» **What to produce**
Retype the listing in full. Change nothing.

» **Listed records**

Relaxed structures: GaAl3As2P2

In GaAl3As2P2, every Ga atom was replaced by B or In. Each began in the structure of GaAl3As2P2, and the atoms and the lattice relaxed within its symmetry.

GaAl3As2P2 (Pm), relaxed in LAK (VASP):
{"group": "Pm", "cell": {"a": 5.612, "b": 3.975, "c": 7.955, "beta": 90.03}, "sites": [["Al", "1a", 0.4912, 0, 0.5061], ["Al", "1a", 0.509, 0, 0.9926], ["Al", "1b", 0.0078, 0.5, 0.2574], ["As", "1a", 0.7496, 0, 0.2535], ["As", "1b", 0.2513, 0.5, 0.998], ["Ga", "1b", 0.9928, 0.5, 0.7441], ["P", "1a", 0.7473, 0, 0.7454], ["P", "1b", 0.251, 0.5, 0.5029]]}

BAl3As2P2 (Pm), relaxed in PBEsol (VASP):
{"group": "Pm", "cell": {"a": 5.388, "b": 3.727, "c": 7.601, "beta": 90.1}, "sites": [["Al", "1a", 0.4932, 0, 0.4731], ["Al", "1a", 0.5131, 0, 0.0258], ["Al", "1b", 0.0072, 0.5, 0.7428], ["As", "1a", 0.7246, 0, 0.746], ["As", "1b", 0.2279, 0.5, 0.0316], ["B", "1b", 0.0019, 0.5, 0.2586], ["P", "1a", 0.8062, 0, 0.2553], ["P", "1b", 0.2259, 0.5, 0.4669]]}

BAl3As2P2 (Pm), relaxed in LAK (VASP):
{"group": "Pm", "cell": {"a": 5.422, "b": 3.779, "c": 7.657, "beta": 90.1}, "sites": [["Al", "1a", 0.4921, 0, 0.4756], ["Al", "1a", 0.5122, 0, 0.0236], ["Al", "1b", 0.005, 0.5, 0.7424], ["As", "1a", 0.728, 0, 0.746], ["As", "1b", 0.2304, 0.5, 0.0294], ["B", "1b", 0.0041, 0.5, 0.2587], ["P", "1a", 0.8003, 0, 0.2552], ["P", "1b", 0.2279, 0.5, 0.469]]}

InAl3As2P2 (Pm), relaxed in r2SCAN (VASP):
{"group": "Pm", "cell": {"a": 5.677, "b": 4.015, "c": 8.023, "beta": 90.11}, "sites": [["Al", "1a", 0.4923, 0, 0.4983], ["Al", "1a", 0.5076, 0, 0.0007], ["Al", "1b", 0.0086, 0.5, 0.2564], ["As", "1a", 0.7578, 0, 0.2536], ["As", "1b", 0.2609, 0.5, 0.0099], ["In", "1b", 0.992, 0.5, 0.7442], ["P", "1a", 0.7192, 0, 0.7466], ["P", "1b", 0.2616, 0.5, 0.4903]]}

InAl3As2P2 (Pm), relaxed in LAK (VASP):
{"group": "Pm", "cell": {"a": 5.737, "b": 4.049, "c": 8.094, "beta": 90.09}, "sites": [["Al", "1a", 0.4916, 0, 0.4981], ["Al", "1a", 0.5084, 0, 0.0003], ["Al", "1b", 0.0106, 0.5, 0.2571], ["As", "1a", 0.7589, 0, 0.2536], ["As", "1b", 0.2617, 0.5, 0.0103], ["In", "1b", 0.9899, 0.5, 0.7445], ["P", "1a", 0.7168, 0, 0.746], ["P", "1b", 0.262, 0.5, 0.4902]]}

InAl3As2P2 (Pm), held on the lattice of GaAl3As2P2, relaxed in r2SCAN (VASP):
{"group": "Pm", "cell": {"a": 5.561, "b": 3.94, "c": 7.884, "beta": 90.02}, "sites": [["Al", "1a", 0.4921, 0, 0.498], ["Al", "1a", 0.5081, 0, 0.0011], ["Al", "1b", 0.008, 0.5, 0.2564], ["As", "1a", 0.7576, 0, 0.2536], ["As", "1b", 0.2608, 0.5, 0.0102], ["In", "1b", 0.9927, 0.5, 0.7442], ["P", "1a", 0.7185, 0, 0.7464], ["P", "1b", 0.2621, 0.5, 0.49]]}

InAl3As2P2 (Pm), held on the lattice of GaAl3As2P2, relaxed in PBEsol (VASP):
{"group": "Pm", "cell": {"a": 5.557, "b": 3.939, "c": 7.885, "beta": 90.02}, "sites": [["Al", "1a", 0.4916, 0, 0.4983], ["Al", "1a", 0.5087, 0, 0.0006], ["Al", "1b", 0.0083, 0.5, 0.2568], ["As", "1a", 0.7572, 0, 0.2539], ["As", "1b", 0.2602, 0.5, 0.0094], ["In", "1b", 0.9924, 0.5, 0.744], ["P", "1a", 0.7198, 0, 0.7461], ["P", "1b", 0.2619, 0.5, 0.4909]]}

InAl3As2P2 (Pm), held on the lattice of GaAl3As2P2, relaxed in LAK (VASP):
{"group": "Pm", "cell": {"a": 5.611, "b": 3.975, "c": 7.956, "beta": 90.03}, "sites": [["Al", "1a", 0.4913, 0, 0.4979], ["Al", "1a", 0.5087, 0, 0.0004], ["Al", "1b", 0.0087, 0.5, 0.2572], ["As", "1a", 0.7578, 0, 0.2536], ["As", "1b", 0.2616, 0.5, 0.0111], ["In", "1b", 0.9929, 0.5, 0.7445], ["P", "1a", 0.7167, 0, 0.7458], ["P", "1b", 0.2623, 0.5, 0.4894]]}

» **Solved exercise**
Relaxed structures: GaAl3As2P2

In GaAl3As2P2, every Ga atom was replaced by B or In. Each began in the structure of GaAl3As2P2, and the atoms and the lattice relaxed within its symmetry.

GaAl3As2P2 (Pm), relaxed in LAK (VASP):
{"group": "Pm", "cell": {"a": 5.612, "b": 3.975, "c": 7.955, "beta": 90.03}, "sites": [["Al", "1a", 0.4912, 0, 0.5061], ["Al", "1a", 0.509, 0, 0.9926], ["Al", "1b", 0.0078, 0.5, 0.2574], ["As", "1a", 0.7496, 0, 0.2535], ["As", "1b", 0.2513, 0.5, 0.998], ["Ga", "1b", 0.9928, 0.5, 0.7441], ["P", "1a", 0.7473, 0, 0.7454], ["P", "1b", 0.251, 0.5, 0.5029]]}

BAl3As2P2 (Pm), relaxed in PBEsol (VASP):
{"group": "Pm", "cell": {"a": 5.388, "b": 3.727, "c": 7.601, "beta": 90.1}, "sites": [["Al", "1a", 0.4932, 0, 0.4731], ["Al", "1a", 0.5131, 0, 0.0258], ["Al", "1b", 0.0072, 0.5, 0.7428], ["As", "1a", 0.7246, 0, 0.746], ["As", "1b", 0.2279, 0.5, 0.0316], ["B", "1b", 0.0019, 0.5, 0.2586], ["P", "1a", 0.8062, 0, 0.2553], ["P", "1b", 0.2259, 0.5, 0.4669]]}

BAl3As2P2 (Pm), relaxed in LAK (VASP):
{"group": "Pm", "cell": {"a": 5.422, "b": 3.779, "c": 7.657, "beta": 90.1}, "sites": [["Al", "1a", 0.4921, 0, 0.4756], ["Al", "1a", 0.5122, 0, 0.0236], ["Al", "1b", 0.005, 0.5, 0.7424], ["As", "1a", 0.728, 0, 0.746], ["As", "1b", 0.2304, 0.5, 0.0294], ["B", "1b", 0.0041, 0.5, 0.2587], ["P", "1a", 0.8003, 0, 0.2552], ["P", "1b", 0.2279, 0.5, 0.469]]}

InAl3As2P2 (Pm), relaxed in r2SCAN (VASP):
{"group": "Pm", "cell": {"a": 5.677, "b": 4.015, "c": 8.023, "beta": 90.11}, "sites": [["Al", "1a", 0.4923, 0, 0.4983], ["Al", "1a", 0.5076, 0, 0.0007], ["Al", "1b", 0.0086, 0.5, 0.2564], ["As", "1a", 0.7578, 0, 0.2536], ["As", "1b", 0.2609, 0.5, 0.0099], ["In", "1b", 0.992, 0.5, 0.7442], ["P", "1a", 0.7192, 0, 0.7466], ["P", "1b", 0.2616, 0.5, 0.4903]]}

InAl3As2P2 (Pm), relaxed in LAK (VASP):
{"group": "Pm", "cell": {"a": 5.737, "b": 4.049, "c": 8.094, "beta": 90.09}, "sites": [["Al", "1a", 0.4916, 0, 0.4981], ["Al", "1a", 0.5084, 0, 0.0003], ["Al", "1b", 0.0106, 0.5, 0.2571], ["As", "1a", 0.7589, 0, 0.2536], ["As", "1b", 0.2617, 0.5, 0.0103], ["In", "1b", 0.9899, 0.5, 0.7445], ["P", "1a", 0.7168, 0, 0.746], ["P", "1b", 0.262, 0.5, 0.4902]]}

InAl3As2P2 (Pm), held on the lattice of GaAl3As2P2, relaxed in r2SCAN (VASP):
{"group": "Pm", "cell": {"a": 5.561, "b": 3.94, "c": 7.884, "beta": 90.02}, "sites": [["Al", "1a", 0.4921, 0, 0.498], ["Al", "1a", 0.5081, 0, 0.0011], ["Al", "1b", 0.008, 0.5, 0.2564], ["As", "1a", 0.7576, 0, 0.2536], ["As", "1b", 0.2608, 0.5, 0.0102], ["In", "1b", 0.9927, 0.5, 0.7442], ["P", "1a", 0.7185, 0, 0.7464], ["P", "1b", 0.2621, 0.5, 0.49]]}

InAl3As2P2 (Pm), held on the lattice of GaAl3As2P2, relaxed in PBEsol (VASP):
{"group": "Pm", "cell": {"a": 5.557, "b": 3.939, "c": 7.885, "beta": 90.02}, "sites": [["Al", "1a", 0.4916, 0, 0.4983], ["Al", "1a", 0.5087, 0, 0.0006], ["Al", "1b", 0.0083, 0.5, 0.2568], ["As", "1a", 0.7572, 0, 0.2539], ["As", "1b", 0.2602, 0.5, 0.0094], ["In", "1b", 0.9924, 0.5, 0.744], ["P", "1a", 0.7198, 0, 0.7461], ["P", "1b", 0.2619, 0.5, 0.4909]]}

InAl3As2P2 (Pm), held on the lattice of GaAl3As2P2, relaxed in LAK (VASP):
{"group": "Pm", "cell": {"a": 5.611, "b": 3.975, "c": 7.956, "beta": 90.03}, "sites": [["Al", "1a", 0.4913, 0, 0.4979], ["Al", "1a", 0.5087, 0, 0.0004], ["Al", "1b", 0.0087, 0.5, 0.2572], ["As", "1a", 0.7578, 0, 0.2536], ["As", "1b", 0.2616, 0.5, 0.0111], ["In", "1b", 0.9929, 0.5, 0.7445], ["P", "1a", 0.7167, 0, 0.7458], ["P", "1b", 0.2623, 0.5, 0.4894]]}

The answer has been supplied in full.